The sad part of this story is that all of those people who don’t read are not teaching their children to read. A big event will be a movie costing $60 for a family that last two or so hours. The movies are so aggressive it makes us even more mentally passive. An e-book today is dirt cheap and will last many more hours than a movie and could last a lifetime. I know the joy of reading can last a lifetime and bring tremendous benefits.

So my final thought is that you should give someone you care about a book. It is good for their health and very cheap. Did I mention that I sell books?

Thanks everyone for being a reader!

Long Journey

Release Date May 15th, 2019

Fiction No More will be released next Wednesday the 15th of May, 2019. This book took longer to finish and publish than previous books (with the exception of one; Four Corners War which I will discuss in a minute).
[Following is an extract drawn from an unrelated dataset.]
The (100) surface of Rh3In [I4/mmm] (3.9 Å film) was studied in rev-vdW-DF2, where its electronic DOS in a window of about ±0.2 eV centered on the Fermi energy equals 1.480 states/eV per atom. A (100) film of ScPd7Ge2 (about 8 Å thick (on the ordered crystal's own axes)) was studied in BEEF-vdW, where its electronic DOS in a window of about ±0.2 eV centered on the Fermi energy equals 0.399 states/eV per atom. A thin film exposing the (010) face of Pt₂TaSi₃ (about 9 Å thick (on the ordered crystal's own axes)) was studied in WC, where its electronic DOS in a window of about ±0.2 eV centered on the Fermi energy equals 0.420 states/eV per atom. the AlPt₅ (100) surface [C2/m] (11.5 Å film) was studied in r2SCAN+SOC, where its electronic DOS in a window of about ±0.2 eV centered on the Fermi energy equals 0.761 states/eV per atom. Al₂ZnBa [R3̄m] was studied in TM, where its electronic DOS in a window of about ±0.2 eV centered on the Fermi energy equals 0.618 states/eV per atom and its mean Fermi speed equals 4.719 10⁵ m/s. Within DFT (r2SCAN), the Zr₃Hf₂N₄ (101̄0) surface [P3̄m1] (8.3 Å film) is found to have an electronic DOS in a window of about ±0.2 eV centered on the Fermi energy of 0.517 states/eV per atom. Within WC, a thin film exposing the (112̄0) face of AlW₂ (about 13 Å thick ({110} on the underlying cubic axes)) is found to have an electronic DOS in a window of about ±0.2 eV centered on the Fermi energy of 0.649 states/eV per atom. the Sc₃Se₂S (100) surface [Immm] (5.6 Å film) was studied in r2SCAN+SOC, where its electronic DOS in a window of about ±0.2 eV centered on the Fermi energy equals 0.563 states/eV per atom. Within DFT-PBEsol, the (101) surface of Zr2Ni2Au [P4/mbm] (10.4 Å film) is found to have an electronic DOS in a window of about ±0.2 eV centered on the Fermi energy of 0.782 states/eV per atom. SrCaAu2Sn2 [P-3m1] was studied in DFT-PBEsol, where its electronic DOS in a window of about ±0.2 eV centered on the Fermi energy equals 0.314 states/eV per atom, its G_VRH equals 34.57 GPa, its modulus of elasticity (Hill average) equals 86.35 GPa, its C11 equals 142.4 GPa, its C12 equals 53.86 GPa and its C13 equals 24.30 GPa. the Au₃Pt (110) surface [Pmmm] (7.0 Å film) was studied in r2SCAN+SOC (remark: doubtful), where its electronic DOS in a window of about ±0.2 eV centered on the Fermi energy equals 0.402 states/eV per atom. Within rev-vdW-DF2, Ni₅AsTe₂ [I4/mmm] is found to have an electronic DOS in a window of about ±0.2 eV centered on the Fermi energy of 0.720 states/eV per atom. The (100) surface of YRhAu2 [I4/mmm] (6.0 Å film) was studied in hybrid DFT (HSE06), where its electronic DOS in a window of about ±0.2 eV centered on the Fermi energy equals 0.518 states/eV per atom. A thin film exposing the (100) face of Sc₂Te (about 8 Å thick, with Al for the outermost Sc) was studied in DFT-PBEsol, where its electronic DOS in a window of about ±0.2 eV centered on the Fermi energy equals 1.145 states/eV per atom. Within DFT (r2SCAN), the GaInAg₂Y₄ (112̄0) surface [R3̄m] (12.8 Å film) is found to have an electronic DOS in a window of about ±0.2 eV centered on the Fermi energy of 0.651 states/eV per atom. the NiB (110) surface [I4₁/amd] (6.2 Å film) was studied in DFT (r2SCAN), where its electronic DOS in a window of about ±0.2 eV centered on the Fermi energy equals 0.431 states/eV per atom.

I started writing Fiction No More in June 2018. My normal pattern is to write a book in about three months. That is the time it takes for me to write a first draft of the manuscript. Typically there has been about an equal amount of time to finish the book–editing, revisions, more editing, cover design, layout –the whole other shebang is usually another three months. For a total of six months from start to finish.

I read about authors who write a book in a month and have it published in another month. There are, of course, authors who take years to write a book. There is no correct amount of time–it takes what it takes. My goal is to write three books per year. When Four Corners War is published later this year it will be my tenth book–in about 4 years. An average of 2.5 books a year. So close to my goal. The odd part is that I have had books take three or so months from start to finish and now with FNM has taken eleven months. The reason one book would be one thing and another book (with the same author and same team of people) would be so much longer is not very interesting. It’s not more complications and re-writes; it is mostly just delays, one-time disruptions–all easily described as life interfering with schedules. But it is frustrating.

No doubt none of this is very interesting; but since you are reading a blog about writing, I’m working on the assumption that your interested in the messy details of writing. When I say “team of people” this is mostly editors. No author should publish a book without the assistance of editors. It would be nice to just take the first draft and run with it–publish as is. That would be a mistake for the author and the reader. Editors have a great skill in helping authors reach the goal of writing the best book they can. They don’t rewrite the book but they make corrections, offer guidance and are a necessary element in producing a good book. In the case of FNM the first editor to work on the book was in the process of moving–which didn’t go exactly as planned and he was delayed in completing his part of the project. The editor towards the end of the process was also delayed by some miscommunication on my part. All in all it was anything that could go wrong did–the result was delays.

So now the book will be published next week almost a year from when I started writing.

Now the real champ for length of time from starting to publishing is Four Corners War. I’ve written before about my mental block regarding FCW. This is a book that I started in 2016–yep three years ago. I had zipped right through the first two Pacheco and Chino books and was all gung-ho to begin the third. Got about a fourth of the way into the book and a cloud developed. On that dark day I just stopped writing. My mind went blank. I didn’t know where the story was going–nothing felt right. It was writer’s block. I was frozen. Bottom line is that I didn’t write anything for almost a year. To try and break out of that slump I began to write a new series with a co-author; the “Murder” books with Stanley Nelson. In a relative short span of time we wrote three books. The spell was broken.

Pre-Order Soon!

I returned to FCW and just recently finished the book–it will be published later this year. The total time for one of my books at three plus years hopefully is a bad record that I never break.